Chances are that to do that, you have been using the `uiOutput()` and `renderUI()` functions from `{shiny}` [@R-shiny].
Even if convenient, and the functions of choice in some specific context, this pair of functions makes R do a little bit too much: you are making R regenerate the whole UI component instead of changing only what you need, which can be a suboptimal, be it from the user point of view, or from a developer perspective.
**One of the instance in which this pattern might not be optimal is in the case where your visitors do not have an high-speed internet or when visiting and using a smartphone, contexts where every byte counts**.
Rendering large elements from the server side in your `{shiny}` app means that these elements will have to transit through the socket, i.e. they need to be sent by the server, and downloaded by the browser.
In this case, the smaller the message size the better!
From the developer perspective, you will create code that is harder to reason about, as we are used to having the UI parts in the UI functions (but that is not related to performance).

· · · · · · ·

-- Work order --
List each distinct name that the text on rendering Shiny UI sets in code type.

-- Information shown --
· · · · · · ·

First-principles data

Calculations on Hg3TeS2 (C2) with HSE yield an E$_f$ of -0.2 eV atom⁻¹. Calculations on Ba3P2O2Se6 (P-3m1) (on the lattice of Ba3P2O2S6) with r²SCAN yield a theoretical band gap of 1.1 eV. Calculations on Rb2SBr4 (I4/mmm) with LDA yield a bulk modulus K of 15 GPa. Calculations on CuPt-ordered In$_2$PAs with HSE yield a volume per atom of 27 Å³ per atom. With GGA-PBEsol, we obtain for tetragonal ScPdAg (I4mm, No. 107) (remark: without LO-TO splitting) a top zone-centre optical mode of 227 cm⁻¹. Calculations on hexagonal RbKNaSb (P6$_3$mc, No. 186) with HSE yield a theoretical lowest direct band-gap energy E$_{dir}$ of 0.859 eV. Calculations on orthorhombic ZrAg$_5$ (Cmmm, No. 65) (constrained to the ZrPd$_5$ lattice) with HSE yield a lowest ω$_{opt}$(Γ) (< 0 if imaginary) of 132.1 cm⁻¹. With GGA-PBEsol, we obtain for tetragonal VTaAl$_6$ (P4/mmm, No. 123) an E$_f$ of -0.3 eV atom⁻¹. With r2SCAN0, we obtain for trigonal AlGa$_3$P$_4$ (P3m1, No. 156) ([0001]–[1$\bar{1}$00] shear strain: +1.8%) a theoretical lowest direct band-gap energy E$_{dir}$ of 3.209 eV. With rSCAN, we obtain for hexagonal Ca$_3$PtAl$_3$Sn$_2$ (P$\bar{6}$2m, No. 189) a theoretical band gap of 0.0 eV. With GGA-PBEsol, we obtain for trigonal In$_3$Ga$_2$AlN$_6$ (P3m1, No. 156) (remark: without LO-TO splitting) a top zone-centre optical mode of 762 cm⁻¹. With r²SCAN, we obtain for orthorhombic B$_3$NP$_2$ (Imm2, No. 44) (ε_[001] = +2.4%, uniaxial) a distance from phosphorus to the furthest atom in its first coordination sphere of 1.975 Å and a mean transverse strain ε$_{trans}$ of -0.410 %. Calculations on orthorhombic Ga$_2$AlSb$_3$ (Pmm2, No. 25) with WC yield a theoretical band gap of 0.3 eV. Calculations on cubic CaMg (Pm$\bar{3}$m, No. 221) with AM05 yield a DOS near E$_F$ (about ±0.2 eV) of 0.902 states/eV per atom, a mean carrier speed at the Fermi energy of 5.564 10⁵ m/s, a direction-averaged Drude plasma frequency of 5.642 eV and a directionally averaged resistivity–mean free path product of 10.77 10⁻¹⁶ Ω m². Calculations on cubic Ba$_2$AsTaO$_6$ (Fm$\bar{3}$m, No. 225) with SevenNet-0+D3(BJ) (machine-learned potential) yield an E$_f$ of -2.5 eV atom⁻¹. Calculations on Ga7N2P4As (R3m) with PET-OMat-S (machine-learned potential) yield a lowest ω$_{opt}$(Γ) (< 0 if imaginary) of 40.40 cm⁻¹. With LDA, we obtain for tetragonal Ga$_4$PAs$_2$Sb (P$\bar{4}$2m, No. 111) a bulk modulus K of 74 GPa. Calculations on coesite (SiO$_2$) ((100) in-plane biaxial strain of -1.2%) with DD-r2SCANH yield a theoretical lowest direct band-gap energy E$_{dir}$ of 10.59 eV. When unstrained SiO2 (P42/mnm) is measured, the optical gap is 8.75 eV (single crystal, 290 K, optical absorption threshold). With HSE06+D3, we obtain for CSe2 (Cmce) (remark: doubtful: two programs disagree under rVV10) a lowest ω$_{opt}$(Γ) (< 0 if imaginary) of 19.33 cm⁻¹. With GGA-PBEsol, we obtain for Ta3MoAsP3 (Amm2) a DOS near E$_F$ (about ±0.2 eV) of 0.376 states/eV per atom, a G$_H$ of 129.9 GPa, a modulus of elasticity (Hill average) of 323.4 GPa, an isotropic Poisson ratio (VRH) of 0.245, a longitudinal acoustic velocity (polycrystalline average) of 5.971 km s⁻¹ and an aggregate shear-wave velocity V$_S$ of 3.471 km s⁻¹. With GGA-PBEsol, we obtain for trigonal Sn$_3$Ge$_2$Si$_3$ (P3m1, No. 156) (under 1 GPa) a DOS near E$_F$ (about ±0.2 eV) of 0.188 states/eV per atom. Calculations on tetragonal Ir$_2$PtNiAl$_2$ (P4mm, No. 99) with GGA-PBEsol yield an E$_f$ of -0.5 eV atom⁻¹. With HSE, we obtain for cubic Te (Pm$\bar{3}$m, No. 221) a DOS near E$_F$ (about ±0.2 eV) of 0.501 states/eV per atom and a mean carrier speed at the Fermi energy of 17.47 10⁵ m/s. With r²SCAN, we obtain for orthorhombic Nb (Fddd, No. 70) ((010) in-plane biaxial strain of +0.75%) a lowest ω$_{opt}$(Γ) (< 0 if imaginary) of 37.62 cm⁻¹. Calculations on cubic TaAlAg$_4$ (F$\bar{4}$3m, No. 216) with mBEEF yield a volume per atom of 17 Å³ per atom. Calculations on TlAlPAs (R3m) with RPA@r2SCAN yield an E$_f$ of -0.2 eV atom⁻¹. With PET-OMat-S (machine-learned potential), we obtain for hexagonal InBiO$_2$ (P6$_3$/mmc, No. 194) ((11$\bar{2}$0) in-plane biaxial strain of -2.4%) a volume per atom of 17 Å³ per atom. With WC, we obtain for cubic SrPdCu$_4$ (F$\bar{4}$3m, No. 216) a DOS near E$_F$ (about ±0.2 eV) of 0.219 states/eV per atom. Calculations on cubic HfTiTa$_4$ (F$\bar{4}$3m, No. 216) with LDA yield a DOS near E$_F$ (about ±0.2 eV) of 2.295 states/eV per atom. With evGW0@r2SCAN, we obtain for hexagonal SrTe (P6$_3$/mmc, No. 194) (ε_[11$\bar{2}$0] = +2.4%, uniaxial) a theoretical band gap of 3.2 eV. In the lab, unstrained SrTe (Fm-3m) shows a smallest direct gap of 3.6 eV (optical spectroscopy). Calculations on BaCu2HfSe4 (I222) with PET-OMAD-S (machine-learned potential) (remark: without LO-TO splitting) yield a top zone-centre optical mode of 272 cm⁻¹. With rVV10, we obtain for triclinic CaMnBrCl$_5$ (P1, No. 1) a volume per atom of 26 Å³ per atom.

· · · · · · ·

-- Exercise response --
uiOutput(), renderUI(), {shiny}